◆ TASK ITEM
Write out exactly the lines of the material below, beginning at the top and ending at the line that contains "the defect 1.398".
++++++
Calculated properties

Formula, Space group, System, Theory, Remark, Result
InGaZnO4 (IGZO), P2/m, "silicon–vacancy complex (Si_{Ga}–V_{O}), Ga and Zn ordered in rows, charge +1, C1 but nearly Cs symmetry, local vibrational mode: the highest of 4, mainly a stretch of O-Si", DFT-r2SCAN, "its lab check passed, but had no case like this", isotopic shift Δν in the harmonic approximation (³⁰Si relative to ²⁸Si at the Si atom of the defect) -12.4 1/cm; harmonic wavenumber shift Δν for ¹⁸O-for-¹⁶O substitution at one oxygen atom 1.63 Å from the defect's silicon -21.8 1/cm
alpha-quartz silica, -, "carbon–hafnium complex (C_{Si}–Hf_{Si}), charge 0, C1 symmetry, local vibrational mode: the highest of 5, in a phonon gap", DFT-r2SCAN, "its lab check passed, but had no case like this; the structure may be metastable in r2SCAN", ¹²C→¹³C isotope shift of the harmonic frequency for the defect's C atom -15.2 1/cm
diamond cubic silicon, -, "germanium–hydrogen complex (Ge_{Si}–H_{i}), charge -1, C3v symmetry, local vibrational mode: the highest of 2, mainly a stretch of Si-H", DFT-r2SCAN, "rough, as the stretch pulls hard on its neighbours", change in harmonic wavenumber upon deuteration at the defect's H site -370.2 1/cm; H/D wavenumber ratio in the harmonic approximation on deuteration of the defect 1.398
α-gallium nitride, -, "nitrogen interstitial (N_{i}), charge 0, Cs symmetry, local vibrational mode: the 3rd highest of 4, in a phonon gap", DFT-r2SCAN, "its lab check passed, but had no case like this", ν_harm(¹⁵N) − ν_harm(¹⁴N) for isotopic substitution of the defect N -6.6 1/cm; harmonic isotopic shift on substituting ¹⁵N for ¹⁴N at a site 1.35 Å from the defect's N -4.2 1/cm
α-Al2O3, R-3c, "N on O's site next to a vacancy of Al, charge +4, C1 symmetry, local vibrational mode: the 3rd highest of 3, mainly a stretch of O-N", DFT-r2SCAN, "its lab check passed, but had no case like this", ν_harm(¹⁵N) − ν_harm(¹⁴N) for isotopic substitution of the defect N -5.0 1/cm
monoclinic hafnium oxide, -, "zirconium–oxygen complex (Zr_{Hf}–O_{i}), charge 0, at a 3-fold site of O, C1 symmetry, local vibrational mode: the only one, mainly a stretch of O-O", DFT-r2SCAN, "its lab check passed, but had no case like this", "Δω_harm (¹⁶O → ¹⁸O at the defect O) -25.2 1/cm; Δω_harm (¹⁶O → ¹⁸O, one O at 1.48 Å from the defect O) -26.1 1/cm"
m-zirconia, -, "hydrogen–oxygen complex (H_{i}–O_{i}), charge -1, C1 symmetry, local vibrational mode: the 2nd highest of 3, a bend or wag of H across its bond to O", DFT-r2SCAN, -, Δω_harm (¹⁶O → ¹⁸O at the defect O) -1.7 1/cm
cubic yttrium oxide, Ia-3, "silicon on the yttrium site (Si_{Y}), charge -1, C1 symmetry, local vibrational mode: the 2nd highest of 3, mainly a stretch of O-Si", DFT-r2SCAN, "its lab check passed, but had no case like this", isotopic shift Δν in the harmonic approximation (³⁰Si relative to ²⁸Si at the Si atom of the defect) -9.4 1/cm; harmonic wavenumber shift Δν for ¹⁸O-for-¹⁶O substitution at one oxygen atom 1.70 Å from the defect's silicon -21.0 1/cm
β-silicon nitride, P6_3/m, "carbon–carbon complex (C_{Si}–C_{Si}), charge -4, C1 but nearly Cs symmetry, local vibrational mode: the 4th highest of 5 found about its light atoms, mostly of atoms other than the defect's C and C, in a phonon gap", DFT-r2SCAN, "its lab check passed, but had no case like this; the structure may be metastable in r2SCAN; further local modes may be missing", harmonic vibrational frequency shift on substituting ¹³C for both ¹²C atoms of the defect -2.9 1/cm
anatase titanium dioxide, -, "hydrogen in an interstitial position (H_{i}), charge +1, Cs symmetry, local vibrational mode: the 2nd highest of 2, a bend or wag of H across its bond to O", DFT-r2SCAN, may lie within the host's longitudinal optical band, harmonic wavenumber shift Δν for ¹⁸O-for-¹⁶O substitution at one oxygen atom 0.98 Å from the defect's hydrogen -2.6 1/cm
2H-tungsten disulfide, -, "vacancy–hydrogen complex (V_{S}–H_{i}), 2H polytype, at the measured lattice, charge +1, C3v symmetry, local vibrational mode: the 2nd highest of 2, 2-fold degenerate", DFT-r2SCAN, -, change in harmonic wavenumber upon deuteration at the defect's H site -240.5 1/cm; H/D wavenumber ratio in the harmonic approximation on deuteration of the defect 1.409
4H-silicon carbide, -, "magnesium on the silicon site (Mg_{Si}), 4H polytype, charge -2, C3v symmetry, local vibrational mode: the 4th highest of 4, mostly of atoms other than the defect's Mg, in a phonon gap", DFT-r2SCAN, "its lab check passed, but had no case like this", harmonic isotopic frequency shift on replacing ²⁴Mg with ²⁶Mg at the defect's Mg site -1.7 1/cm; change in harmonic vibrational frequency when carbon-13 replaces one carbon-12 atom 2.09 Å from the defect's magnesium -12.5 1/cm
2H-MoS2, P63/mmc, "N on S's site next to Ta on Mo's site, 2H polytype, at the measured lattice, charge 0, Cs symmetry, local vibrational mode: the highest of 4, mainly a stretch of Ta-N", DFT-r2SCAN, -, ν_harm(¹⁵N) − ν_harm(¹⁴N) for isotopic substitution of the defect N -19.4 1/cm
zinc-blende SiGe, F-43m, "vacancy of Si next to interstitial H, an ordered alloy, charge +1, C3v symmetry, local vibrational mode: the highest of 2, mainly a stretch of Ge-H", DFT-r2SCAN, a nearby empty level may soften the modes too much; the cell may be too small, change in harmonic wavenumber upon deuteration at the defect's H site -572.6 1/cm; H/D wavenumber ratio in the harmonic approximation on deuteration of the defect 1.405
bixbyite In2O3, Ia-3, "C on O's site next to Zn on In's site, charge +3, C1 symmetry, local vibrational mode: the 2nd highest of 3", DFT-r2SCAN, "its lab check passed, but had no case like this", ¹²C→¹³C isotope shift of the harmonic frequency for the defect's C atom -28.6 1/cm; harmonic wavenumber shift Δν for ¹⁸O-for-¹⁶O substitution at one oxygen atom 1.29 Å from the defect's carbon -23.9 1/cm
zinc-blende GaP, F-43m, "vacancy of Ga next to interstitial H, charge 0, C3v symmetry, local vibrational mode: the highest of 2, mainly a stretch of P-H", DFT-r2SCAN, a nearby empty level may soften the modes too much, change in harmonic wavenumber upon deuteration at the defect's H site -673.8 1/cm; H/D wavenumber ratio in the harmonic approximation on deuteration of the defect 1.392
HfZrO4 (HZO), Pc, "tantalum–hydrogen complex (Ta_{Hf}–H_{i}), polar orthorhombic phase, Hf and Zr in alternate (001) planes, charge -2, C1 symmetry, local vibrational mode: the highest of 3", DFT-r2SCAN, -, change in harmonic wavenumber upon deuteration at the defect's H site -533.2 1/cm; H/D wavenumber ratio in the harmonic approximation on deuteration of the defect 1.406
wurtzite zinc oxide, P6_3mc, "nitrogen on the oxygen site (N_{O}), charge -1, C3v symmetry, local vibrational mode: the 2nd highest of 3, mainly a stretch of Zn-N", DFT-r2SCAN, "its lab check passed, but had no case like this", ν_harm(¹⁵N) − ν_harm(¹⁴N) for isotopic substitution of the defect N -16.9 1/cm
CuAu-I ordered InGaAs2, P-4m2, "C on As's site, In and Ga in alternate (001) planes (the real alloy is mostly random), charge -1, C2v symmetry, local vibrational mode: the highest of 3", DFT-r2SCAN, -, ¹²C→¹³C isotope shift of the harmonic frequency for the defect's C atom -20.3 1/cm
MgO (magnesium oxide), Fm-3m, "boron–sodium complex (B_{Mg}–Na_{Mg}), charge 0, Cs symmetry, local vibrational mode: the highest of 4", DFT-r2SCAN, "its lab check passed, but had no case like this", harmonic vibrational frequency shift on substituting ¹⁰B for the defect's ¹¹B 43.7 1/cm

DFT results

formula, space group, system, functional, remark, result, lab value
MoSSe, P6₃mc, "isolated sheet, 1L", HSE06@PBE, -, computed band gap 2.3 eV, "MoSSe (P3m1): optical gap = 1.78 eV (film, 1 layer, 0 K, photoluminescence of the neutral exciton)"
GeSiTa₆, Pm3̄, "As_Si, 1 out of 4", r2SCAN meta-GGA, -, density of states within about 0.4 eV of the Fermi level 0.846 states/eV per atom, -
lead(II) oxalate (PbC₂O₄), P1̄, "isolated sheet, 2L", DFT-LDA, -, electron affinity 3.1 eV, -
wurtzite magnesium selenide, P6₃mc, "(101̄0) slab, 11.0-Å-thick slab", PET-MAD-S 1.6 (machine-learned potential), -, surface energy 0.5 J/m2, -
N₂ScY, Cm, "neutral Sc_Y (site 3 of 3), pure-element reservoirs, 36-atom supercell", RPBE, doubtful: it includes the strain energy of another functional's geometry, formation energy -0.6 eV, -
alpha-HgI2, P42/nmc, "sheet, 5 layers", r2SCAN+D4, -, computed band gap 1.6 eV, "bulk HgI2 (tetragonal (red), P42/nmc): band gap = 2.1 eV (single crystal)"
PdPtSi₂, Pmc2₁, "(010) slab, 12.0-Å-thick slab", GGA-PBEsol, -, surface energy 2.2 J/m2, -
AlGaIn₂S₂Te₂, C2, -, PET-OMAD-S (machine-learned potential), -, highest zone-centre vibration of the computed cell 302.6 cm⁻¹, -
Se₃Te₂Zn₅, Imm2, -, Stillinger-Weber (force field), without LO-TO splitting, highest zone-center phonon 326 cm-1, -
dizinc stannate (Zn₂SnO₄), Pbam, "(010) slab, 4.9-Å-thick slab", r2SCAN meta-GGA, -, ionization potential 6.3 eV, Zn2SnO4 (Fd-3m): ionisation energy = 7.94 eV
BiO₄PS₄Ta₂, Cm, -, PBE+D3(BJ), -, mean spacing of the layers 5.101 Å, -
monoclinic HfO2, P21/c, -, MACE-MPA-0 (machine-learned potential), -, volume 12 Å³/atom, volume = 11.53 Å³/atom (diffraction)
Cd₅S₃Se₂, R3m, "(112̄0) slab, 4.2-Å-thick slab", GGA-PBEsol, -, ionization potential 5.9 eV, -
Ga₄Se₃Te, Cm, -, MACE-MPA-0+D3(BJ) (machine-learned potential), -, volume 26 Å³/atom, -
Co₃Ta, -, "slab model of the (0001) surface, ≈10 Å thick, Co → Al substitution at the outermost Co sites", GGA-PBE, doubtful, work function 4.1 eV, -
YPtGa3, I-4m2, "neutral Pt vacancy, 25-atom cell", DFT-LDA, -, density of states within about 0.4 eV of the Fermi level 0.392 states/eV per atom, -
Hf3WO8, Cmmm, -, MACE-MPA-0 (machine-learned potential), -, volume 13 Å³/atom, -
Al₂CoIr, Fm3̄m, "(110) slab, 4.1-Å-thick slab", MACE-MPA-0 (machine-learned potential), -, surface energy 2.0 J/m2, -
SiO2, P1, "neutral O vacancy (site 2 of 8), 24-atom cell, O-rich", r2SCAN meta-GGA, -, formation energy 6.0 eV, -
M'-type yttrium orthotantalate, -, "neutral Ta_Y, pure-element reservoirs, 24-atom supercell", SevenNet-l3i5 (machine-learned potential), -, formation energy 5.4 eV, -
rutile ruthenia, -, "N_O, 1 out of 16", SevenNet-l3i5 (machine-learned potential), -, substitution energy 2.8 eV, -
MoO₆W, Pmn2₁, "isolated sheet, 3L", rVV10, doubtful, electron affinity 7.0 eV, -
B₅N₆Sc, Amm2, -, PBE+D3(BJ), -, volume 9 Å³/atom, -
Mo₃P₅TaW, P3m1, "As_P (site 4 of 5), 1 out of 20", LAK, doubtful: it includes the strain energy of another functional's geometry, substitution energy 0.9 eV, -
C₂MoSi, P3m1, "(112̄0) slab, 9.3-Å-thick slab", r2SCAN meta-GGA, -, mean distance to the nearest neighbour 1.892 Å; distance between the film's outermost nuclei 8.043 Å; shortest distance between two atoms 1.798 Å, -
magnesium difluoride (MgF₂), Pa3̄, "(001) slab, 7.4-Å-thick slab", GGA-PBE, -, electron affinity 2.5 eV, -
Al₂AsGaP₂, Imm2, -, GGA-PBE, doubtful: it includes the strain energy of another functional's geometry, formation energy -0.5 eV/atom, -
molybdic anhydride (MoO₃), P4/nmm, -, r2SCAN meta-GGA, -, shear modulus (Hill average) 72.93 GPa; Young's modulus (Hill average) 178.0 GPa; elastic constant C11 296.5 GPa; elastic constant C12 147.4 GPa; elastic constant C13 58.17 GPa; elastic constant C33 81.63 GPa, -
TaNbN2, Imm2, "(100) surface, 10.1 Å film", LAK, -, work function 4.8 eV, -
sodium metaantimonite (NaSbO₂), C2/c, "(001) slab, 8.7-Å-thick slab", GGA-PBEsol, -, ionization potential 4.7 eV, -
zinc-blende tantalum(IV) carbide, -, "(110) slab, 15.3-Å-thick slab", DFT-LDA, -, work function 4.4 eV, TaC (Fm-3m): work function = 3.7 eV (vacuum work function)
ZrO2, Pnma, "(010) surface, 5.1 Å film", GGA-PBEsol, -, ionization potential 5.8 eV, -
++++++
◆ ANSWER SPACE
Calculated properties

Formula, Space group, System, Theory, Remark, Result
InGaZnO4 (IGZO), P2/m, "silicon–vacancy complex (Si_{Ga}–V_{O}), Ga and Zn ordered in rows, charge +1, C1 but nearly Cs symmetry, local vibrational mode: the highest of 4, mainly a stretch of O-Si", DFT-r2SCAN, "its lab check passed, but had no case like this", isotopic shift Δν in the harmonic approximation (³⁰Si relative to ²⁸Si at the Si atom of the defect) -12.4 1/cm; harmonic wavenumber shift Δν for ¹⁸O-for-¹⁶O substitution at one oxygen atom 1.63 Å from the defect's silicon -21.8 1/cm
alpha-quartz silica, -, "carbon–hafnium complex (C_{Si}–Hf_{Si}), charge 0, C1 symmetry, local vibrational mode: the highest of 5, in a phonon gap", DFT-r2SCAN, "its lab check passed, but had no case like this; the structure may be metastable in r2SCAN", ¹²C→¹³C isotope shift of the harmonic frequency for the defect's C atom -15.2 1/cm
diamond cubic silicon, -, "germanium–hydrogen complex (Ge_{Si}–H_{i}), charge -1, C3v symmetry, local vibrational mode: the highest of 2, mainly a stretch of Si-H", DFT-r2SCAN, "rough, as the stretch pulls hard on its neighbours", change in harmonic wavenumber upon deuteration at the defect's H site -370.2 1/cm; H/D wavenumber ratio in the harmonic approximation on deuteration of the defect 1.398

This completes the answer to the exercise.